> _PASSAGE FOR REVIEW_:
--------------------------------------------------

| I started to use WinHTTrack one year ago. I recon that
WinHTTrack is
the best of the site-downloader by now.
But I am wondering how to handle the following
situations:
1) Site with session id.
(This has been already mentioned by Julio
and Peter Drakes.)
It seems no solution by now.
2) In the option "Expert Only" item "Travel
Mode", the smallest scope
of downloading is "Stay in same directory".
If a site has the following paging
structure, like
<http://www.aaaa.com/news.asp>
(2-1)
<http://www.aaaa.com/history.asp>
(2-2)
<http://www.aaaa.com/product.asp>
(2-3)
This assumes that there are several sections
in that site. So, for
"history" section, there are serial pages
like:
<http://www.aaaa.com/history.asp?subid=0001> (2-4)
<http://www.aaaa.com/history.asp?subid=0002> (2-5)
...
My question is that, I only want "history"
part including its main
page and each content pages (2-2),(2-4), (2-
5),...
By now, the only solution is by
using "Exclude" in option tab "Scan
Rules" in which I need to put every link I
do not want, like
excluding "*news*", "*product*". If the site
has big amount of
sections, I will be crazy after I exclude
all others.
Do you have any good solutions?
3) Use 2)'s example.
How can I get only one page, like (2-2)? The current solution seems to use
"Maximum
mirroring depth" and
set it to be the value of 2. (value 1 for
only html file without
pictures).
What's the logic in this situation? Why it does not work for downloading 2
levels of pages by using
"Maximun mirroring depth" value of 4? (As it
is reasonable for
guessing the logic that one level on value 2
then two levels on
value 4)
4) Use 2)'s example.
How can I download only pages like (2-4) and
(2-5) without
downloading page (2-2)? WinHTTrack does not have the logic:
"Include" the link containing "history.asp?subid=",
but will at the same time
"Exclude" the links containing "history.asp"
How can it be improved?
Currently (version 3.04), if I use the above
logic, the result
will return NO pages.
5) How to download the content from a linking
page? E.g. if a page
<http://www.aaaa.com/article_links.html> has various
external links to other sites for articles,
how can I download
only other sites' articles without other
content of the linked
sites?
I don't think by using "Maximun mirroring
depth" is a good
solution.
6) I found that if I use WinHTTrack to download
dynamic web pages
(like asp, jsp, pl,... with dynamic server
behind), it actually
parses the pages one by one -- very slow.
It seems the setting of "Number of
connections" in option
"Flow control" tab does not work in this
case. The problem is
that those each dynamic page's response time
is normally quite
long, so the whole downloading of the
WinHTTrack from such
dynamic sites is very, very, very slow.
I hope the above mentioned can give you some ideas. If
WinHTTrack
can get through with them, I think it would be the
real king of
site downloaders.
Alan
| |

--------------------------------------------------

> _INSTRUCTIONS TO FOLLOW_:
Using the forum post about WinHTTrack, answer each of the following in a short full sentence, marking the answers (a), (b) and (c).
(a) What is the smallest scope of downloading under the item "Travel Mode"?
(b) Which version of WinHTTrack does the post give as the current one?
(c) Which setting in the "Flow control" tab does not seem to work when dynamic web pages are downloaded?

--------------------------------------------------

Predictions of a model fitted to DFT (not calculations)

ML-r2SCAN meta-GGA run on Ag3Re2Mg2Li4(001) slab (P2/m) finished: electron work function = 3.3 eV
ML-r2SCAN meta-GGA run on P-gold monobromide finished: estimated bandgap = 2.0 eV
ML-r2SCAN meta-GGA run on AgMgEr (P-62m) finished: incompressibility = 64 GPa
an ML model of the study of a defect (r²SCAN, against HSE06's band edges) run on HfAg3NaTe4 (P-43m), H interstitial (remark: further charges may be stable) finished: formation energy of the defect with the Fermi level at mid-gap, under growth conditions that favour it = 1.7 eV
ML-r²SCAN+rVV10 run on rock-salt MgO(100) with a monoclinic Pb2O3(100) overlayer (remark: this method failed a lab check) finished: work of separation = 0.5 J m⁻²
ML-r²SCAN+rVV10 with HSE06 band edges run on WSe2 monolayer contacted by ZrSiS (remark: this method failed a lab check) finished: electron barrier height = 1.4 eV
ML-HSE06 hybrid DFT run on Cr5Mg8O16 (P-1) finished: estimated bandgap = 1.7 eV
ML-HSE06 hybrid DFT run on LiAgBi2S4 (Cc) finished: estimated bandgap = 1.5 eV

Values estimated by a neural network (not calculations).

Within ML-r2SCAN+rVV10 with HSE06 band edges, the fcc Cu(100)/Pr$_{2}$GeS$_{5}$(110) [C2/c] interface (remark: this method failed a lab check; 4f levels left out) is found to have a Schottky barrier height for electrons of 0.77 eV.
amorphous As$_{45}$Se$_{7}$Te$_{48}$ was studied in ML-r2SCAN+rVV10 (remark: a learned potential made the glass), where its volumetric mass density equals 5.27 g/cm3.
Within ML-r2SCAN+rVV10, the bcc Mo(110)/B2 TbMg(100) interface (remark: this method failed a lab check) is found to have a work per unit area to separate the interface into two free surfaces of 2.98 J/m2.
Within ML-DFT (r2SCAN), the (101) facet of InTaS$_{5}$ (P2$_{1}$/c, No. 14) is found to have an E$_{surf}$ of 0.13 J/m2.
Within ML-DFT (r2SCAN), FeNi on AlGaN2(0001) is found to have a specific interface energy γ$_{i}$ of 2.76 J/m2.
Within ML-HSE06 + spin-orbit coupling, Cd0.5625Mg0.4375Se0.75Te0.25/GaAs on GaSb(001) (remark: this method failed a lab check) is found to have a valence band offset ΔE$_{v}$ (positive if lower in GaAs) of -1.07 eV.
Within ML-hybrid DFT (HSE06), KNaAcNbO$_{5}$ (P4/nmm, No. 129) is found to have an estimated VBM–CBM gap of 4.89 eV.
amorphous As34Se18S48 was studied in ML-r2SCAN+D3 (remark: a learned potential made the glass), where its formation energy E$_{f}$ equals -0.03 eV atom⁻¹.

# Approximate values from a learned model

Within ML-r2SCAN, Y2Ti5In2Au (space group C2, no. 5) is found to have a bulk modulus of 88 GPa.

ML-HSE06 on a learned potential's paths gives migration of the Zn vacancy in Zn$_{8}$Cd$_{4}$Se$_{9}$S$_{3}$ (C2/c) (ion charge: 1, path: the easiest) a barrier height for migration of 1.17 eV.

## Au3Cu/GaN(000-1) Schottky contact
ML-r2SCAN with HSE06 band edges results
remark: this method failed a lab check
Φ_Bn: 2.29 eV

## YB12 on F-terminated diamond(001)
ML-r2SCAN with HSE06 band edges results
remark: this method failed a lab check
Φ_Bn: 1.11 eV

## OsO2/H-terminated diamond(100) Schottky contact
ML-r2SCAN with HSE06 band edges results
remark: this method failed a lab check
Φ_Bn: 4.91 eV

## Be4B/ZnTe(110) Schottky contact
ML-r2SCAN with HSE06 band edges results
remark: this method failed a lab check
Φ_Bn: 0.77 eV

## Hf5Si3/c-BN(110) Schottky contact
ML-r2SCAN with HSE06 band edges results
remark: this method failed a lab check
Φ_Bn: 3.03 eV

## PtSn/AlGaAs2(001) Schottky contact
ML-r2SCAN with HSE06 band edges results
remark: this method failed a lab check
Φ_Bn: 0.99 eV

## FeCo2Si/Si(110) Schottky contact
ML-r2SCAN with HSE06 band edges results
remark: this method failed a lab check
Φ_Bn: 0.49 eV

## ReB2/F-terminated diamond(100) Schottky contact
ML-r2SCAN with HSE06 band edges results
remark: this method failed a lab check
Φ_Bn: 1.16 eV

## AuPb2 on Si(111), with segregated C
ML-r2SCAN with HSE06 band edges results
remark: this method failed a lab check
Φ_Bn: 0.70 eV

## TiSb on ZnSe(001)
ML-r2SCAN with HSE06 band edges results
remark: this method failed a lab check
Φ_Bn: 0.85 eV

## AuCu/α-Ga2O3(11-20) Schottky contact
ML-r2SCAN with HSE06 band edges results
remark: this method failed a lab check
Φ_Bn: 1.11 eV

## GdSi on Ge(110)
ML-r2SCAN with HSE06 band edges results
remark: this method failed a lab check; 4f levels left out
Φ_Bn: 0.51 eV

## ZrB2/GaN(10-10) Schottky contact
ML-r2SCAN with HSE06 band edges results
remark: this method failed a lab check
Φ_Bn: 0.86 eV

## AuZn/GaN(10-10) Schottky contact
ML-r2SCAN with HSE06 band edges results
remark: this method failed a lab check
Φ_Bn: 1.23 eV

## MgGa2/AlN(10-10) Schottky contact
ML-r2SCAN with HSE06 band edges results
remark: this method failed a lab check
Φ_Bn: 2.48 eV

## RhPb2/ZnO(0001) Schottky contact
ML-r2SCAN with HSE06 band edges results
remark: this method failed a lab check
Φ_Bn: -0.53 eV

## IrSn/Si(110) Schottky contact, with H segregation
ML-r2SCAN with HSE06 band edges results
remark: this method failed a lab check
Φ_Bn: 0.64 eV

## Nb6C5/Ge(110) Schottky contact
ML-r2SCAN with HSE06 band edges results
remark: this method failed a lab check
Φ_Bn: 0.48 eV

## ZrOs/6H-SiC(000-1) Schottky contact
ML-r2SCAN with HSE06 band edges results
remark: this method failed a lab check
Φ_Bn: 1.63 eV

## HfNi2Si2 on ZnTe(110)
ML-r2SCAN with HSE06 band edges results
remark: this method failed a lab check
Φ_Bn: 1.15 eV

## Zr5Ge3 on InAlP2(001)
ML-r2SCAN with HSE06 band edges results
remark: this method failed a lab check
Φ_Bn: 1.03 eV

## HfRu/SiGe(100) Schottky contact
ML-r2SCAN with HSE06 band edges results
remark: this method failed a lab check
Φ_Bn: 0.55 eV

## ScNi2Ga/ZnO(0001) Schottky contact
ML-r2SCAN with HSE06 band edges results
remark: this method failed a lab check
Φ_Bn: -0.81 eV

## Y3Si5/SiGe(100) Schottky contact
ML-r2SCAN with HSE06 band edges results
remark: this method failed a lab check
Φ_Bn: 0.44 eV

Properties predicted by machine learning (not simulated directly).

When W(110) on ZnTiO3(10−14) (ilmenite structure) is calculated with ML-r2SCAN+rVV10 with HSE06 band edges, the Schottky barrier Φn is 1.16 eV.
We ran ML-r2SCAN+rVV10 on bilayer Rb2IF(H2O) (remark: this method failed a lab check) and found that its work of adhesion is 0.414 J/m2.
We ran ML-r2SCAN+rVV10 on triclinic Ir24H20Cl2S6 [P-1] and found that its estimated band gap is 0.00 eV.
We ran ML-r2SCAN on Ca as a dilute alloying solute in face-centered cubic magnesium and found that its solution enthalpy referenced to the pure solute element is 0.28 eV.
We ran ML-PBEsol on orthorhombic CeYN2 [Pnma] and found that its shear modulus G is 75 GPa.
We ran ML-HSE06 on a-Se-As (29 at.% As, balance Se) (remark: a learned potential made the glass) and found that its estimated electronic gap not counting tail states is 2.16 eV.
When amorphous zirconium bismuth tin oxide (Bi/(Zr+Bi+Sn) = 0.3, Sn/(Zr+Bi+Sn) = 0.07) is calculated with ML-r2SCAN with HSE06's shift (remark: a learned potential made the glass; this method failed a lab check), the estimated optical band gap (Tauc) is 3.88 eV.
When the trigonal TiV3C2P2 (0001) surface [P3m1] is calculated with ML-r2SCAN, the E_ads(O) from r2SCAN is -1.88 eV.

Surrogate-model predictions for materials that may not exist.

1. R-3m Bi2Se3(0001) on Pm-3m HfRu(100): ML-r²SCAN+rVV10 (remark: this method failed a lab check) interfacial work of separation 2.7 J/m²
2. WMgLaLiO₆ (space group C2/c, monoclinic): ML-r2SCAN hole effective mass 4 m_e
3. Zn (0001)/CdF₂ (110) interface: ML-r²SCAN+rVV10 with HSE06 band edges Schottky barrier height for electrons 0.5 eV
4. In (space group I4/mmm), dilute Te solute: ML-r2SCAN E_sol relative to the pure solute element 0.0 eV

Properties predicted by machine learning (not first-principles results):

1. Si0.25Ge0.65625Sn0.09375/GaP1−xSbx (x = 0.25) heterostructure, coherently strained to (001)-oriented GaAs: ML-HSE06 with spin–orbit coupling (remark: this method failed a lab check) CBO (GaP0.75Sb0.25 − Si0.25Ge0.65625Sn0.09375) 0.2 eV
2. a-Si0.55Y0.4Al0.05O0.815N0.64: ML-r²SCAN+rVV10 (remark: a learned potential made the glass) formation energy E_f -2.5 eV per atom
3. Ca2BaSi3O9 in No. 2, H at an interstitial site, growth conditions most conducive to defect formation: ML-r²SCAN with HSE06 band edges (remark: further charges may be stable) formation energy (EF = Eg/2) 1.2 eV
4. Co6N11 (001) in No. 10: ML-r2SCAN surface formation energy 0.9 J/m2
5. TaW4 in I4/m, (310) surface: ML-r2SCAN electron work function 4.7 eV
6. Fe13LaSrO22 in No. 12: ML-r²SCAN+U (remark: without LO-TO splitting) top zone-centre optical mode 727 cm⁻¹
7. Sc3Si3Bi4 in No. 220, Si/Bi site exchange, charge: 0: ML-r²SCAN+rVV10 E_f (close antisite pair) 0.7 eV
8. orthorhombic InGaN2(010) [wurtzite (10-10)] on a cubic Cu3TaSe4(110) substrate: ML-r²SCAN+rVV10 with HSE06 band edges VBO (InGaN2 − Cu3TaSe4) -0.4 eV
9. Ga16SiSb15 in No. 217: ML-r²SCAN, quasi-harmonic to first order direction-averaged linear expansion coefficient αL(300 K) computed with the r2SCAN functional 7 ppm/K
10. AgBaSeF in No. 129, substitutional K on the Ba site: ML-DD-RSH-CAM (remark: further charges may be stable) (1-/0) acceptor level above the valence band 0.1 eV
11. Sc0.6Ga0.4O0.91N0.39 deposited on GaN: ML-r²SCAN with hybrid band edges (remark: a learned potential made the glass; this method failed a lab check) CBO (Sc0.6Ga0.4O0.91N0.39 − GaN) 1.0 eV
12. aluminium in No. 194, isolated V solute atom: ML-r2SCAN solution energy E_sol (elemental solute reference) -0.6 eV
13. MnBiS2O3 in P1, O migration by the vacancy mechanism, charge: -2, path: the easiest: ML-HSE06 on a learned potential's paths migration energy barrier 0.6 eV
14. Rb2CBr4Cl2 in No. 36: ML-HSE06 ion-clamped dielectric constant 2.9
15. Im-3m Mo(100) on P63/mmc MoTe2(0001), fit 2: ML-r²SCAN+rVV10 with HSE06 band edges (remark: this method failed a lab check) barrier height ΦBn 0.4 eV
16. Ta4RuZn in Pm-3m: ML-r2SCAN estimated bandgap energy 0.0 eV
17. Sn3GaNbTi5Na2C4 in No. 15: ML-r2SCAN plasma frequency 3.5 eV
18. In2SrSe4 in No. 119: ML-r2SCAN ion-clamped dielectric constant 6.2
19. Fe55Al27Si5B13 metallic glass: ML-r2SCAN (remark: a learned potential made the glass; the modulus is about 15% above a fully relaxed glass's) modulus of elasticity in tension 153 GPa
20. Ir2KSb2 (001) in No. 139: ML-r2SCAN electron work function 1.7 eV
21. Cd2Na13 in No. 2: ML-r2SCAN direction-averaged coefficient of linear thermal expansion (CLTE) at 300 K 36 ppm/K
22. VCr2Mn2CuS8 in No. 44, interstitial Cr diffusion, path: the easiest: ML-r²SCAN on a learned potential's paths migration energy barrier 0.9 eV
23. ScBa2SbO6 in No. 12: ML-r2SCAN ion-clamped dielectric constant 4.2
24. tetragonal Nb3Si2(110)/orthorhombic Ag2GeS3(100): ML-r²SCAN+rVV10 (remark: this method failed a lab check) interfacial work of separation 2.9 J/m2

According to ML-r2SCAN with HSE06 band edges, C on S's site in MgS (Fm-3m) (in the growth that favours it most) (remark: further charges may be stable) has a formation energy (EF = Eg/2) of 3.27 eV.

According to ML-r2SCAN with HSE06 band edges, gold substituting for silver in CdAg2GeSe4 (I-4, no. 82) (under the most favorable growth conditions for the defect) (remark: further charges may be stable) has a formation energy (EF = Eg/2) of 0.35 eV.

At the ML-r2SCAN with HSE06 band edges level, niobium substituting for zirconium in Zr2N2Se (P63/mmc, no. 194) (under the most favorable growth conditions for the defect) (remark: further charges may be stable) shows a formation energy (EF = Eg/2) of 0.11 eV.

According to ML-r2SCAN with HSE06 band edges, Mg on Al's site in La2ScAlO6 (P21/c) (in the growth that favours it most) (remark: further charges may be stable) has a formation energy (EF = Eg/2) of -0.91 eV.

At the ML-r2SCAN with HSE06 band edges level, a nickel antisite on the calcium site in TiNiCa2O5 (P21/m, no. 11) (under the most favorable growth conditions for the defect) (remark: further charges may be stable) shows a formation energy (EF = Eg/2) of 1.07 eV.

At the ML-r2SCAN+rVV10 with HSE06 band edges level, potassium substituting for barium in Ba2SO (P-3m1, no. 164) (under the most favorable growth conditions for the defect) (remark: further charges may be stable) shows a formation energy (EF = Eg/2) of -0.13 eV.

According to ML-r2SCAN with HSE06 band edges, erbium substituting for yttrium in YCsGeS4 (P21, no. 4) (under the most favorable growth conditions for the defect) (remark: further charges may be stable) has a formation energy (EF = Eg/2) of 0.01 eV.

At the ML-r2SCAN with HSE06 band edges level, Li on Sc's site in BaLiScS3 (Cmcm) (in the growth that favours it most) (remark: further charges may be stable) shows a formation energy (EF = Eg/2) of 0.56 eV.

According to an ML model of the study of a defect (r2SCAN+rVV10, against HSE06's band edges), interstitial H in As2Te2O (R-3m) (remark: further charges may be stable) has a defect formation energy at mid-gap under the most favorable growth conditions of 1.22 eV.

At the ML-r2SCAN with HSE06 band edges level, Ca on Sr's site in Sr3CaO4 (Cmmm) (in the growth that favours it most) (remark: further charges may be stable) shows a formation energy (EF = Eg/2) of -0.03 eV.

According to ML-r2SCAN+rVV10 with HSE06 band edges, an arsenic vacancy in Zn4As6S18 (C2/m, no. 12) (under the most favorable growth conditions for the defect) (remark: further charges may be stable) has a formation energy (EF = Eg/2) of 1.34 eV.

According to an ML model of the study of a defect (r2SCAN, against HSE06's band edges, with one trapped carrier's self-interaction removed), phosphorus substituting for sulfur in Be2ZnSeS2 (Cmc21, no. 36) (remark: further charges may be stable) has a defect formation energy at mid-gap under the most favorable growth conditions of 0.24 eV.

According to an ML model of the study of a defect (r2SCAN, against HSE06's band edges, with one trapped carrier's self-interaction removed), fluorine substituting for sulfur in CdCu2SiS4 (I-42m, no. 121) (remark: further charges may be stable) has a defect formation energy at mid-gap under the most favorable growth conditions of 1.49 eV.

According to ML-r2SCAN with HSE06 band edges, interstitial H in Hf3SnO8 (P2) (in the growth that favours it most) (remark: further charges may be stable) has a formation energy (EF = Eg/2) of 0.37 eV.

According to ML-r2SCAN with HSE06 band edges, F on O's site in Pb3ZrTi2O9 (Cm) (in the growth that favours it most) (remark: further charges may be stable) has a formation energy (EF = Eg/2) of -0.12 eV.

According to ML-r2SCAN with HSE06 band edges, dysprosium substituting for indium in InPrO3 (Pnma, no. 62) (under the most favorable growth conditions for the defect) (remark: further charges may be stable) has a formation energy (EF = Eg/2) of 0.39 eV.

Estimates, from a fitted model

# ML-estimated mean atomic volume [Å³ per atom]; ML-estimated melting point [K]
Si₄H₁₁AuBIP₂ 15.23, 480
ZrIr₀.₅Rh₀.₅ [Pm3̄m, #221] 17.72, 2103
Rb₂VAgTe₄ 36.0, 886
KAg₃S₂ 22.2, 1069
ScAlCd₂ 19.91, 1249
Fe₃Ag₅BiSb₃F₂₆ 14.55, 760
Ca₂CoClO₃ 14.06, 1559
KMn3Ag6Se8O24 14.43, 810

# Output of a DFT surrogate for materials that may not exist (not simulated directly)

With ML-DFT (r2SCAN), we obtain for AcCo2P2 (I4/mmm) a bulk modulus of 111 GPa.
Calculations on a neutral Br vacancy in rhombohedral indium gallium bromide InGaBr2 (R-3m, no. 166) (μ_Br at the Br-rich limit) with ML-DFT (r2SCAN) yield a defect formation energy of 2.66 eV.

# Neural-network predictions

With ML-r²SCAN+rVV10, we obtain for I4/mmm Ca4As2O(001) on Fm-3m ZrO2(111) (remark: this method failed a lab check) a work per unit area to separate the interface into two free surfaces of 0.8 J/m2. With ML-r²SCAN+rVV10, we obtain for ZrN(100) (Fm-3m)/TaON(100) (P21/c) (remark: this method failed a lab check) a work per unit area to separate the interface into two free surfaces of 1.9 J/m2. With ML-r²SCAN+rVV10, we obtain for AlN(0001)A (P63mc)/GdVO4(110) (I41/amd) (remark: this method failed a lab check) a work per unit area to separate the interface into two free surfaces of 2.4 J/m2. Calculations on SiO2(100) (P41212)/MnF2(110) (P42/mnm) with ML-r²SCAN+rVV10 (remark: this method failed a lab check) yield a work per unit area to separate the interface into two free surfaces of 1.9 J/m2.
| compound | symmetry | system | functional | remark | result |
|---|---|---|---|---|---|
| BaTiO3/Ba0.5Pb0.5TiO3 heterojunction on NdGaO3(001) | - | - | an ML model of a dielectric-dependent hybrid with spin–orbit coupling | this method failed a lab check | valence-band offset (BaTiO3 minus Ba0.5Pb0.5TiO3) -0.81 eV |
| Zn3CdSe4 | I-42m | - | ML-r2SCANh | without LO-TO splitting | highest Γ-point phonon frequency 221 1/cm |
| SrTi0.75Ge0.25O3/NaNb0.5Sb0.5O3 heterojunction on LaInO3(001) | - | - | an ML model of a dielectric-dependent hybrid with spin–orbit coupling | this method failed a lab check | valence-band offset (SrTi0.75Ge0.25O3 minus NaNb0.5Sb0.5O3) 0.53 eV |
| amorphous Zn0.52Sn0.27Ge0.21Ox | - | - | ML-r²SCAN | a learned potential made the glass | static dielectric constant 12.9 |
| AlGaAs (50% Al)/InGaP (87.5% In) heterojunction on InP(001) | - | - | ML-HSE06 with spin–orbit coupling | this method failed a lab check | conduction-band offset (In0.875Ga0.125P minus Al0.5Ga0.5As) -0.39 eV |
| K2CrCl3F | Immm | (121) surface, from the bulk band edges | ML-r2SCAN+U | - | ionization potential 4.21 eV |
| AuVBa2O6 | Fm-3m | - | ML-HSE | - | predicted energy band gap 1.73 eV |
| PdCaSrBa2 (001) surface | P4/mmm | - | ML-r²SCAN | - | E_surf 0.38 J/m^2 |
| Sr(111) on Nb2O5(110) | - | - | ML-r2SCAN+rVV10 | this method failed a lab check | work of separation (WoS) 2.25 J/m^2 |
| amorphous Al0.63Nb0.37Ox | - | - | ML-r2SCAN with HSE06's shift | a learned potential made the glass; this method failed a lab check | predicted Tauc gap 4.39 eV |
| Ga3Ir4Y2 (041) surface | Cmce | - | ML-RPBE | - | E_ads(N) from RPBE -0.31 eV |
| In2HfGe | I4/mmm | - | ML-r²SCAN | - | electron-phonon resistivity at 300 K 27.3 micro-ohm cm |
| Mo5Y2SrBa4O22 | P-1 | - | ML-r2SCAN+U | - | electron effective mass m* 4.9 m_e |
| Pd2P3S | C2/c | - | ML-HSE | - | predicted energy band gap 1.17 eV |
| B3Tl | P-4m2 | B diffusion via vacancies, path: the easiest | ML-HSE06 on a learned potential's paths | - | migration energy 1.31 eV |
| PdV | P4/nmm | - | ML-HSE | - | predicted energy band gap 0.00 eV |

Estimates, from a fitted model

Columns: ML-estimated enthalpy of formation ΔH_f [eV/atom]; ML-estimated linear thermal expansion coefficient [10⁻⁶/K]; ML-estimated hardness [GPa]
LaO$_9$S$_2$ (P2$_1$/m) -2.07 14.8 3.04
Al$_4$Eu$_2$Mn$_{13}$ -0.21 17.8 5.9
BiO$_{0.43}$Se$_{0.57}$I -0.62 21.4 1.00
Ga$_6$Ni$_7$ -0.42 15.0 3.47
Br$_{20}$SnTe$_3$Tl$_6$ -0.68 32.4 0.64
Cl$_6$PdTi -1.34 27.3 1.52
AgK$_3$Te$_2$ (P2$_1$/c) -0.97 29.2 0.496
cesium tungstate (Cs$_2$WO$_4$) -2.35 28.8 1.59
Fe$_3$Ni$_5$ -0.08 11.6 1.71
BiLiTe$_2$ (P2$_1$/c) -0.54 24.1 0.80
MoO$_6$Sn$_2$ -1.95 5.8 10.9
Bi10.55Eu3.45ReO24.5 -1.86 11.7 3.85
CaI$_3$Rb -1.82 35.0 0.467
AlMnPd$_2$ -0.67 13.6 2.98
Ir$_2$Y$_5$ -0.64 12.2 3.12
BaC$_2$FeS$_6$ -0.71 16.3 1.98
Sn$_3$Zn -0.03 17.5 1.29
sodium iron(III) sulfate (NaFe(SO$_4$)$_2$) -1.73 13.8 4.78
AlBSi (Cmcm) -0.04 8.4 10.8
K6NO7 -1.31 34.2 1.05
BaRu$_2$ 0.17 11.1 3.20
MoPd -0.07 8.2 4.02
Bi$_2$Sr -0.67 18.5 1.21
Bi$_2$MnO$_4$ -1.50 9.3 2.86
CsAgSe -0.83 28.0 0.60
Cl$_{18}$Er$_2$Na$_7$Rb$_2$Tb -2.36 31.9 0.74
Ba3Ge2O7 -2.74 12.0 4.24
BiF$_4$OTl -1.92 19.5 2.08
NbCo3 -0.15 10.1 7.7
O$_6$PdV$_2$ -1.95 10.6 6.9
ClF$_3$Mg -2.34 26.7 2.00
PtTm$_2$ (I4/mcm) -1.02 12.1 3.17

Within ML-r2SCAN, Ca3InTi2Si3O14F (P-1) is found to have a CBM effective mass of 3.0 m0.

FeMg30GaV16O72 (P3, no. 143) was studied in ML-r²SCAN, without spin-orbit coupling, over all directions, where its CBM effective mass equals 28 m0.

CsRbCO3 (C2/c) was studied in ML-r2SCAN, where its CBM effective mass equals 0.55 m0.

Within ML-r²SCAN, over all directions, NdYCu2O4 (R-3m, no. 166) is found to have a CBM effective mass of 0.79 m0.

Within ML-r2SCAN, Sr2Y2ErAgS7 (Cmcm) is found to have a CBM effective mass of 0.70 m0.

C7H6AgF3N4O3Te (P21) was studied in ML-r²SCAN+rVV10, where its CBM effective mass equals 5.3 m0.

Within ML-r2SCAN, SrNbO2N (Pmn2_1, no. 31) is found to have a CBM effective mass of 0.66 m0.

Within ML-r²SCAN, without spin-orbit coupling, over all directions, Sr3GeO5 (I4/mcm, no. 140) is found to have a CBM effective mass of 0.41 m0.

TeSeO4 (Pnma, no. 62) was studied in ML-r²SCAN+rVV10, where its CBM effective mass equals 1.13 m0.

Within ML-r2SCAN, ErOF (Pnma, no. 62) is found to have a CBM effective mass of 0.75 m0.

ZnAlAsSe (Cc, no. 9) was studied in ML-r²SCAN+rVV10, where its CBM effective mass equals 0.173 m0.

Na2Te·5H2O (Cmcm, no. 63) was studied in ML-r²SCAN+rVV10, where its CBM effective mass equals 0.40 m0.

Rb4MgZr2Al6Te16 (P-1) was studied in ML-r²SCAN+rVV10, where its CBM effective mass equals 1.73 m0.

C4H8CoO7 (P-1, no. 2) was studied in ML-r²SCAN+U, where its CBM effective mass equals 8.2 m0.

Within ML-r²SCAN+rVV10, CuPuBr6 (C2/m, no. 12) is found to have a CBM effective mass of 4.3 m0.

Cu2SiO4 (R-3, no. 148) was studied in ML-r²SCAN+U, where its CBM effective mass equals 15.3 m0.

Within ML-r2SCAN, Li2(NH3)2AsH (C2, no. 5) is found to have a CBM effective mass of 0.47 m0.

Within ML-r²SCAN+U, Ni3F8·2H2O (P-1, no. 2) is found to have a CBM effective mass of 16.5 m0.

KMnAlF6 (Imma, no. 74) was studied in ML-r²SCAN+U, where its CBM effective mass equals 0.58 m0.

Within ML-r2SCAN, Lu3NbO7 (Cm, no. 8) is found to have a CBM effective mass of 3.5 m0.

C3H3CsN2O3Cl (P21/c) was studied in ML-r²SCAN+rVV10, where its CBM effective mass equals 9.4 m0.

Within ML-r²SCAN+rVV10, Ge2TeS (P21/m) is found to have a CBM effective mass of 0.264 m0.

FrGeCl3 (R3m) was studied in ML-r²SCAN+rVV10, where its CBM effective mass equals 0.44 m0.

ThPa7Pb8Br48 (R3, no. 146) was studied in ML-r²SCAN+rVV10, where its CBM effective mass equals 17.4 m0.

Ba4CaGe2MoO12 (R3m, no. 160) was studied in ML-r²SCAN+U, where its CBM effective mass equals 3.5 m0.

Within ML-r²SCAN+U, ZnRuP2O7 (P-1, no. 2) is found to have a CBM effective mass of 1.82 m0.

Within ML-HSE06 with spin-orbit coupling where it matters, over all directions, HgGa4O7 (P63/m) (carriers: electrons) is found to have a CBM effective mass of 0.274 m0.

Within ML-r2SCAN, K2Y4Na4Se9 (C2/m, no. 12) is found to have a CBM effective mass of 0.64 m0.

K4Rb2BSbO6 (Pba2) was studied in ML-r2SCAN, where its CBM effective mass equals 1.33 m0.

Within ML-r2SCAN, ScGaO3 (P6_3/mmc, no. 194) is found to have a CBM effective mass of 0.44 m0.

LaIn2GaBr6 (R3, no. 146) was studied in ML-r²SCAN+rVV10, where its CBM effective mass equals 4.0 m0.

Cs2Cd2Te3 (I4/m) was studied in ML-r2SCAN, where its CBM effective mass equals 0.234 m0.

--------------------------------------------------

> _PROBLEM SOLUTION_:
(a) The smallest scope of downloading is "Stay in same directory".
(b) The post gives version 3.04 as the current one.
(c) The "Number of connections" setting does not seem to work in that case.